Covering uniformity (Topology)

If X is any uniformizable topological space, then we can show that there exists a finest covering uniformity on X by taking the union of all covering uniformities compatible with the topology of X. We know that this finest uniformity is a normal family. How to show that this finest uniformity is compatible with the topology of X?

• It is enough to have that $U[x]$ is open for any $U$ in the finest uniformity. If $U$ is in the finest uniformity then there is a uniformity $\Phi$ compatible with the topology such that $U\in\Phi$. But then $U[x]$ is open. – OR. Jun 30 '17 at 11:29
• @MariePierredeLeTetou it's a bit more complicated (and you work with entourage uniformities instead of covering uniformities). – Henno Brandsma Jul 4 '17 at 9:29

Suppose we have a uniformisable space $(X,\mathcal{T}_X)$. Let $\mathcal{C}(X)$ be the set of all possible covering uniformities on the set $X$. For a covering uniformity $\mu$ let $\mathcal{T}_\mu$ denote its induced topology on $X$.

Define $$\mathcal{M} = \{\mu \in \mathcal{C}(X): \mathcal{T}_\mu = \mathcal{T}_X\}$$

Then $\mathcal{M}$ is non-empty (as $\mathcal{T}_X$ is uniformisable), and is a normal family as a union of normal families. It is not necessarily a uniformity, but it is, like all normal families, a so-called subbase for a uniformity, the so-called "fine uniformity", $\mu_f$. This means that

$$\mathcal{U} \in \mu_f \Leftrightarrow \exists n \in \mathbb{N}: \forall i \le n : \exists \mu_i \in \mathcal{M} \exists \mathcal{U}_i \in \mu_i: \bigwedge_{i=1}^n \mathcal{U_i} \prec \mathcal{U}$$

In words: all covers that are refined by a meet of finitely many covers from $\mathcal{M}$. This is a uniformity (quite easy to check) that contains all of $\mathcal{M}$ and it is the smallest such uniformity.

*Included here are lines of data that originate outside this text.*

Properties predicted by machine learning for real and hypothetical materials:

[ML-rev-vdW-DF2] Ti3S (space group Cc): formation energy per atom = -0.89 eV/atom
[ML-r²SCAN with hybrid band edges] amorphous Sc0.6Mg0.4O1.3 on monolayer WSe2 (remark: a learned potential made the glass; this method failed a lab check): conduction band offset (CBO, barrier for electrons) = 2.42 eV
[an ML model of a learned potential] melt-quenched amorphous La26.8Al9.4Si3.1O60.6: density = 5.29 g cm⁻³
[ML-r²SCAN+rVV10 with HSE06 band edges] In(101) on a rutile-type GeO2(100) substrate: E_c − E_F at the interface = -0.34 eV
Properties predicted by machine learning for materials that may not exist (not calculations).

Crystal; Space group; System; Functional; Remark; Result
VNi2Pt2; C2/m, no. 12; -; ML-r2SCAN; -; intraband plasma frequency 3.53 eV
Co2P2O7; C2/c; Co migration by the vacancy mechanism, charge: 2, path: the easiest; ML-r2SCAN on a learned potential's paths; -; migration barrier 1.17 eV
Cu3Mg2Ga; P-3m1, no. 164; -; ML-r2SCAN; -; modulus of rigidity 44.9 GPa
SrMgAlF6; Pbcn; -; ML-HSE06; -; predicted band gap Eg 2.89 eV
Sr(001) on LaAlO3(10−10) (rhombohedral perovskite structure); -; -; ML-r2SCAN+rVV10; this method failed a lab check; work of separation 0.99 J/m²
Nd2Hf3O8Cl2; Pbcn; -; ML-r2SCAN+rVV10; -; effective mass of holes 3.6 m₀
YTaIn4; P6/mmm; (10-13) surface; ML-r2SCAN; -; γ_surf 0.87 J/m²
RbErS2(0001)/Ag2ZnSiO4(010) heterojunction; -; -; ML-r2SCAN+rVV10 with HSE06 band edges; 4f levels left out; VBO (RbErS2 relative to Ag2ZnSiO4) 1.77 eV
ZrSe2; P-3m1, no. 164; substitutional Nb on the Zr site (NbZr); ML-HSE06; further charges may be stable; (0/−1) level relative to the valence band maximum 0.81 eV
CrCo2B4; Immm, no. 71; -; ML-r2SCAN; -; incompressibility 285 GPa
Lu(10-10)/MgTe2O5(001) interface; -; -; ML-r2SCAN+rVV10; this method failed a lab check; work of separation 5.88 J/m²
TiCr2/ZnO(000-1) metal-semiconductor junction; -; -; ML-r2SCAN; -; areal energy density of the interface -2.68 J/m²
LiBiSe4; P4/nbm, no. 125; substitutional N on the Se site (NSe); ML-r2SCAN+rVV10 with HSE06 band edges; further charges may be stable; (0/−1) level relative to the valence band maximum 0.12 eV
Y0.8P0.2OxNy glass (N/(N+O) = 0.11); -; -; ML-r2SCAN+rVV10; a learned potential made the glass; density 4.76 g/cc
LaOCl(001)/CaS(100) heterojunction; -; -; ML-r2SCAN+rVV10 with HSE06 band edges; -; VBO (LaOCl relative to CaS) -2.21 eV
(120) Nb2MoO6 surface; P4_2/n, no. 86; from the bulk band edges; ML-r2SCAN; -; ionization potential (IP) 4.91 eV
film of Pd(111) on PbO(001) (litharge type); -; -; ML-r2SCAN+rVV10 with HSE06 band edges; -; ΦBn 0.94 eV
(310) LiTi3N surface; Pm-3m, no. 221; -; ML-r2SCAN; -; γ_surf 2.09 J/m²
BaCu4S3(010)/NaBr(100) heterojunction; -; -; ML-r2SCAN+rVV10 with HSE06 band edges; -; VBO (BaCu4S3 relative to NaBr) 3.15 eV
BaO2(001)/RuSb2(101) interface; -; -; ML-r2SCAN+rVV10; this method failed a lab check; work of separation 0.79 J/m²
film of NiAl(110) on TiO2(101) (rutile structure); -; -; ML-r2SCAN+rVV10 with HSE06 band edges; -; ΦBn 0.39 eV
ScTiCN; R3m; -; ML-r2SCAN; -; incompressibility 230 GPa
Ca3Mg2Ti5O15; P21; Ca migration by the vacancy mechanism, charge: 2, path: the easiest; ML-r2SCAN on a learned potential's paths; -; migration barrier 1.93 eV
Sb30Se37Si8Te25 glass; -; -; ML-r2SCAN+D3; a learned potential made the glass; ΔEf -0.15 eV/atom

Values estimated by a neural network for known or invented materials (not first-principles results).

ML-r²SCAN predicts that Rb2As2OF10 in P2/c has an estimated band gap of 5.1 eV.

ML-r²SCAN+rVV10 gives Sr2AgAs in Amm2, No. 38 an estimated band gap of 0.0 eV.

ML-r²SCAN predicts that Na2Zr5S7 in C2/m, No. 12 has an estimated band gap of 0.0 eV.

ML-r²SCAN+U gives Cr2TiO7 in C2 an estimated band gap of 0.3 eV.

ML-r²SCAN predicts that Rb2PdO2 in C2/m, No. 12 has an estimated band gap of 1.5 eV.

ML-B3LYP predicts that Pt2As in Fm-3m, No. 225 has an estimated band gap of 0.0 eV.

ML-r²SCAN+rVV10 predicts that GSAG (Gd3Sc2Al3O12) has an estimated band gap of 4.5 eV.

ML-r²SCAN predicts that Ni2RhZn3 in R-3m, No. 166 has an estimated band gap of 0.0 eV.

ML-r²SCAN gives K6Pu2ThTe2SeS6 in P-1 an estimated band gap of 0.4 eV.

ML-r²SCAN predicts that Cu2GeSeS2 in P-62m has an estimated band gap of 0.1 eV.

ML-r²SCAN+U predicts that Cu3B7O13I in F-43c, No. 219 has an estimated band gap of 1.3 eV.

ML-r²SCAN predicts that Ta2WC in C2/m, No. 12 has an estimated band gap of 0.0 eV.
Machine-learning estimates for possibly hypothetical materials (not calculations).

ML-HSE06 predicts that AgIrS4Zr (P2/m, monoclinic) has an estimated energy gap of 1.4 eV. ML-HSE06 predicts that AuCl4Na (C2/c, monoclinic) has an estimated energy gap of 3.0 eV. ML-HSE06 gives LiCdAsO4 (Cmcm) an estimated energy gap of 3.9 eV. ML-HSE06 gives C6Cl4F18P2Re (P2_1/c, monoclinic) an estimated energy gap of 3.7 eV.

The claim is that $\mathcal{T}_{\mu_f} = \mathcal{T}_X$. The interesting inclusion is from left to right:

Suppose $O$ is open in the topology induced by $\mu_f$. Let $x \in O$. Then by definition there is some $\mathcal{U} \in \mu_f$ such that $St(x,\mathcal{U}) \subseteq O$.
Find the $\mu_i \in \mathcal{M}$ and $\mathcal{U}_i \in \mu_i$, $i=1\ldots n$, as stated above.

But then

$$\bigcap_{i=1}^n St(x, \mathcal{U}_i) = St(x, \bigwedge_{i=1}^n \mathcal{U}_i) \subseteq St(x, \mathcal{U}) \subseteq O$$

And as all sets $St(x, \mathcal{U}_i)$ are in a generating set for $\mathcal{T}_X$ (from $\mu_i \in \mathcal{M}$) this shows that $x$ is an interior point for $O$ in $\mathcal{T}_X$. As this holds for all $x \in O$, $O \in \mathcal{T}_X$ as required. Right to left is trivial: Find a uniformity $\mu$ such that $\mathcal{T}_\mu = \mathcal{T}_X$. So $\mu \in \mathcal{M}$ so all sets $St(x, \mathcal{U})$ for $\mathcal{U} \in \mu$ are also in the generating set for $\mu_f$, as $\mu \subset \mu_f$, so $\mathcal{T}_X = \mathcal{T}_\mu \subseteq \mathcal{T}_{\mu_f}$, as required.